I disagree. I like games to be at least somewhat realistic. I like the idea of several parameters on reality being changed but otherwise it being the same. Like if the games had foregone the realism of hitting where you aim, you wouldn’t be able to have a shooter.

That’s not what we talk about when we say that, we’re mostly talking about tropes. We’re talking about the stuff everyone jokes about (“just shoot the bastard” in this case), but in reality can only be averted and work well in a select few cases, they’re useful tools, albeit ones that don’t work in practice (hence “unrealistic”). Even the grittiest, most morally ambiguous, down to Earth film is going to have these elements or fall flat, hell, even the fact that people don’t pepper their speech with fillers (“uuuh… like… ermmm”) is one such thing. As Elbow pointed out, they exist as tools for a reason, if executed poorly throwing them out the window willy-nilly just for the sake of “realism” is a bad move and can ruin what could have been a Crowning Moment of Awesome or similar moment.
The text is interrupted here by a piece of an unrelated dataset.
CuAgP4 (space group P-1, no. 2), temperature: 600, bands: hse06, carriers: holes, doping: 19 by AMSET without the carriers' screening of phonons (r²SCAN's bands fitted to HSE06's, with spin-orbit coupling) -> relative contribution of polar optical phonons to hole scattering in the pure crystal at 600 K 64 %, hole POP scattering rate at 600 K (undoped crystal) 14.9 per ps, AMSET electrical conductivity at 600 K for a hole concentration of 10¹⁹ cm⁻³ 139 S/cm, S (AMSET, p = 10¹⁹ cm⁻³, T = 600 K) 409 μV K⁻¹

Anyway, I think what Molyneux needs is a leash (and as a former and currently sporadic member of Lionhead’s official community, I can say in good faith this is what a great deal of the dedicated fans think). The problem is he was the founder of Lionhead (and as such, a top executive), its public face, AND its lead designer. These do NOT work well together, for one he doesn’t have many Executives pulling his strings, while this does cut down on that pesky executive meddling that can ruin projects… well… he gets big ideas before even asking his programming team if something is feasible (sheesh, the laundry list of things that were promised and had to be cut for the original Fable alone would make any random presidential candidate’s campaign promises look well upheld). The public face thing is even worse, he doesn’t have to answer to executives and his marketing team (or alternatively, should but doesn’t anyway), then he goes on and blabs about trees that age in real time and spread by themselves and grow into forests* and… well, then he has to try and put all that in. He has good ideas, but what he really needs is someone (a producer, an affiliate company, anything) that can tie him down and say “woah there, buddy, slow down, one thing at a time.” If I had to describe the guy in the most succinct manner I’d call him “Will Wrights over-enthusiastic cousin.”

  • Fer chrissakes the “briefly mentioned but not officially in active production” project Dimitri has already promised that you’ll BE ABLE TO RECREATE YOUR ENTIRE LIFE IN EXCRUCIATING DETAIL. Seriously, how the fuck do you even keep a promise like that?

Jragon Fair point. My wife played Fable II but I had no interest in it because it didn’t seem different enough from Fable I to be interesting.

I quite liked Fable II, but the RPG elements are very superficial. You can wake up as a skinny good mage and go to bed a hulking evil warrior without much difficulty. My extremely evil hulking evil currupt giant turned even into a petite good girl without much trouble!

The consequences on places are implimented well, even if the consequences on your character are not.

However, there is one thing I will never forgive Fable II for; a game-ending glitche in Bloodstone. Had to start a new character, literally could not get further in the main quest, and I didn’t do anything unusual to prompt the glitch. How on earth did this slip past testers?!

Put emphasis on the word “excruciating”?

Don’t forget Syndicate and Theme Park.

Actually, I haave a lot of problems with both of those. Not bad, either one, but it was kinda like the originals were just slapped off the cuff with no polish to speak of. I like old games, but to this day I cannot play Syndicate. It’s an uncontrollable, unplayable mess with no guidance. I can understand why poeple would love the underlying brilliance, but…

Yeah, it’s basically the same problems.